• Task description
Reproduce verbatim the lines of the material below, starting at the line with "0.6667 0.3333 0.3021" and ending at the line with "Computing times, on virtual CPUs of a shared Intel", both inclusive; skip the rest.

• Data extract

Trigonal NaCu4S2O2 from first principles

This crystal was modelled from NaCu4S4 (P-3m1) by replacing 50% of the S by O in an ordered pattern.

How was it computed?
We optimised the atoms and lattice with plane-wave PBE in VASP, keeping the symmetry. For comparison we relaxed it with the machine-learned potential MACE-MPA-0.

Computing times, on virtual CPUs of a shared server
Method | k-points | One run
PBE (VASP) | 10×10×3 | not given
SCAN (GPAW) | 10×10×3 | 5 min on 6 CPUs
MACE-MPA-0 | n/a | under 1 s on 1 CPU
One run is the wall time to compute the 9-atom cell from scratch, at fixed geometry with those k-points, plus any analysis of its bands, orbitals and charges, which differs between methods.

A machine-learned potential finds that this structure, once disturbed, distorts and gains at least 48 meV per atom. The density of states is a broadened average over interpolated bands, and can be 20% or more from the value at the Fermi level itself. The formation energy's elemental references include the S8 molecule.

What does the calculation predict?
Formation energy (eV/atom): PBE gives −0.391, MACE-MPA-0 gives −0.459
Volume per atom (Å³): PBE gives 14.45, MACE-MPA-0 gives 14.40
Density of states within 0.4 eV of E_F (states/eV per atom): PBE gives 0.34

It has no band gap in PBE, and the states at the Fermi level are mainly Cu d and S p.

What is known of its stability?
At 0 K, MACE-MPA-0 finds it unstable, with imaginary vibration at the zone centre (down to 122i cm⁻¹).

Where are the atoms?
The crystal is trigonal (P3m1). Its primitive cell in POSCAR format:
NaCu4S2O2
1.0
3.6434 0 0
-1.8217 3.1553 0
0 0 11.3158
Na O S Cu
1 2 2 4
Direct
0 0 0.4735
0 0 0.9323
0.3333 0.6667 0.3399
0 0 0.0799
0.6667 0.3333 0.6563
0.6667 0.3333 0.857
0.3333 0.6667 0.1544
0.3333 0.6667 0.7045
0.6667 0.3333 0.3021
Crystal record: FeGe2F6 (P-1)

This crystal was built from CrGe2F6 (P-1) by replacing Cr by Fe.

How was it computed?
We optimised the atoms and lattice with plane-wave rev-vdW-DF2 in VASP, keeping the symmetry. We then ran G0W0@HSE06 (VASP), r2SCAN+rVV10 (VASP) and the hybrid HSE06 (VASP) on the result.

Computing times, on virtual CPUs of a shared Intel Xeon server
Method | k-points | One run
rev-vdW-DF2 (VASP) | 4×5×5 | not given
r2SCAN+rVV10 (VASP) | 4×5×5 | not given
HSE06 (VASP) | 2×3×3 | not given
G0W0@HSE06 (VASP) | 2×2×2 | not given
evGW0@r2SCAN (VASP) | 2×2×2 | not given
PBEsol+DMFT (w2dynamics) | 8×8×6 | 11 min on 8 CPUs
One run is the wall time to compute the 9-atom cell from scratch, at fixed geometry with those k-points, plus any analysis of its bands, orbitals and charges, which differs between methods. DMFT's k-points and times are for primitive cells, which can have fewer atoms, and one run covers its bands and all the iterations of its loop.

The relaxed crystal lies within 0.1 Å of the higher symmetry C2/m. In a test of crystals so near a higher symmetry, about one in twenty had stopped over 1 meV per atom short of its minimum. The G0W0@HSE06 gap is rough, as its basis and k-mesh aren't fully converged. The spins were started parallel, and another order may lie lower.

Where are the atoms?
The crystal is triclinic (P-1). Its primitive cell in fractional coordinates:
a, b, c = 5.905, 5.098, 5.12 Å; α, β, γ = 67.26°, 86.88°, 87.17°
F 0.243 0.7118 0.2316
F 0.757 0.2882 0.7684
F 0.0338 0.2438 0.2439
F 0.9662 0.7562 0.7561
F 0.241 0.2361 0.7088
F 0.759 0.7639 0.2912
Fe 0 0 0
Ge 0.3269 0.3204 0.3196
Ge 0.6731 0.6796 0.6804

Fe has 6 F at 2.06 to 2.10 Å; Ge has 3 F at 1.88 to 1.91 Å.

What does the calculation predict?
Property | Method and value
Band gap (eV) | rev-vdW-DF2 gives 0.15, G0W0@HSE06 gives 4.76, r2SCAN+rVV10 gives 1.07, HSE06 gives 3.46
Formation energy (eV/atom) | rev-vdW-DF2 gives −2.087
Spin moment per atom (μB) | rev-vdW-DF2 gives 0.44, r2SCAN+rVV10 gives 0.44, HSE06 gives 0.44
Volume per atom (Å³) | rev-vdW-DF2 gives 15.76

The rev-vdW-DF2 gap is so narrow that the bands may be crossed or inverted. The self-consistent evGW0@r2SCAN in the program VASP gives a band gap of 4.29 eV. Dynamical mean-field theory (PBEsol+DMFT in w2dynamics; U = 7.2 eV and J = 0.82 eV on Fe d; a static U of 12 eV on F p) describes the paramagnet at 600 K. Such results depend on U and J, and a gap is typically 0.6 eV off. The paramagnet is an insulator, whose states are 97% Fe d just below the gap and 0% just above. It has a gap of about 3.3 eV and unscreened d moments of up to 3.9 μB.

• Response to this exercise
0.6667 0.3333 0.3021
Crystal record: FeGe2F6 (P-1)

This crystal was built from CrGe2F6 (P-1) by replacing Cr by Fe.

How was it computed?
We optimised the atoms and lattice with plane-wave rev-vdW-DF2 in VASP, keeping the symmetry. We then ran G0W0@HSE06 (VASP), r2SCAN+rVV10 (VASP) and the hybrid HSE06 (VASP) on the result.

Computing times, on virtual CPUs of a shared Intel Xeon server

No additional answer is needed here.